2) Transfers on each occasion may be of the total number of ordinary shares owned by the company.
3) Transfers shall be at a price corresponding to the share’s assessed market value in connection with transfer.
4) Payment for ordinary shares shall be in capital contributed in kind.
5) The Board has the right to set other conditions for transferring shares.
Special majority requirements
For a decision relating to the proposal in Item 20 and 21 to be valid requires the respective proposal to be supported by shareholders with a minimum of two-thirds of the voting rights and shares represented at the meeting.
Disclosure of information at the Annual General Meeting
The Board and CEO shall, at the request of any shareholder at the Annual General Meeting, and if the Board deems that it can be done without inflicting material damage to the company, provide information on circumstances that can affect the assessment of matters on the agenda, conditions that can affect the assessment of the company’s or subsidiaries’ financial situation, or the company’s relationship to other Group companies.
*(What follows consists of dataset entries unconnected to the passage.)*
Calculated properties

Task: estimate the r²SCAN result for Ba2SrCaAu [P4/mmm].
Answer: ρλ figure of merit along the worst transport axis 40.9 ×10⁻¹⁶ Ω m²

Task: estimate the r²SCAN result for MoRuRhPt [Pmmm].
Answer: bulk modulus B0 305 GPa

Q: What does r²SCAN give for Pr7Ni3 [P63mc]?
A: The σ_abs/V for a small spherical nanoparticle in water at λ = 400–700 nm is 16 μm²/μm³ and the σ_abs/V for a small spherical nanoparticle in water at λ = 700–1350 nm is 4.6 μm²/μm³.

Task: estimate the HSE result for NiTeSe [P3m1].
Answer: calculated Eg 0.00 eV

Task: estimate the r2SCAN+rVV10 result for C17H16AgClN2 [P-1].
Answer: mean net atomic charge of Ag from Bader analysis 0.43 e, mean net atomic charge of C from Bader analysis 0.10 e, mean net atomic charge of N from Bader analysis -1.33 e, mean net atomic charge of H from Bader analysis 0.07 e and mean net atomic charge of Cl from Bader analysis -0.66 e

Q: What does r²SCAN give for La2Ni4AlSn3 [P-4m2]?
A: The electric field gradient (EFG) Vzz at lanthanum nuclei is 4.23 ×10²¹ V/m², the quadrupole asymmetry parameter for lanthanum is 0.48, the La quadrupolar coupling constant CQ (absolute value) is 21.1 MHz, the frequency of the uppermost La NQR line is 4.41 MHz, the electric field gradient (EFG) Vzz at aluminum nuclei is -1.26 ×10²¹ V/m² and the quadrupole asymmetry parameter for aluminum is 0.00.

Task: estimate the r²SCAN result for HoAgS2 [P43212].
Answer: electron DOS mass mde 0.66 m_0, conduction band effective density of states Nc at 300 K 1.3e+19 cm^-3, ΔE to next CB 0.00 eV, effective mass of holes 1.2 m_0, density-of-states mass md* for holes 2.9 m_0 and valence band effective density of states Nv at 300 K 1.2e+20 cm^-3

Q: What does HSE give for Sr2NpSe4 [Pbam]?
A: The calculated Eg is 2.20 eV.

Task: estimate the r²SCAN result for Fe3Ni7 [C2/m].
Answer: ΔHf -0.11 eV per atom

Q: What does r²SCAN give for BaRh2Sn2 [P4/nmm]?
A: The volume is 23.3 Å³ per atom.

Q: What does HSE give for K4BaSi3O9 [Ama2]?
A: The calculated Eg is 6.04 eV.

Task: estimate the r²SCAN result for W6Mo5Cr [P-1].
Answer: W 5d partial density of states at the Fermi level per eV per W atom 0.35, Mo 4d partial density of states at the Fermi level per eV per Mo atom 0.43 and Cr 3d partial density of states at the Fermi level per eV per Cr atom 0.88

Accounts and full presentations of proposals etc.
The annual report containing the auditors’ report for 2015, the auditors’ statement in accordance with chapter 8 § 54 of the Companies Act, the Nominations Committee’s complete proposals in accordance with Items 19-21, and the Board’s statement in accordance with chapter 18 § 4 and chapter 19 § 22 of the Companies Act, are all available on the company’s website from 29 March at www.semcon.com. They will also be available from the company at the above address and will be sent free of charge to shareholders who request them and indicate their postal address.
Gothenburg, March 2016
The Board of Directors, Semcon AB (publ)
Semcon is an international technology company in the engineering services and product information sectors. We have around 3,000 employees with extensive experience from many different industries. We develop technology, products, plant and information solutions along the entire development chain and also provide many services and products in areas such as quality control, training and methodology development. We contribute to our customers’ competitive strength by providing innovative solutions, design and solid engineering expertise. The Group has sales of about SEK 2.6 billion and activities at more than 40 sites in Sweden, Germany, the UK, Brazil, Hungary, China, India, Spain and Norway.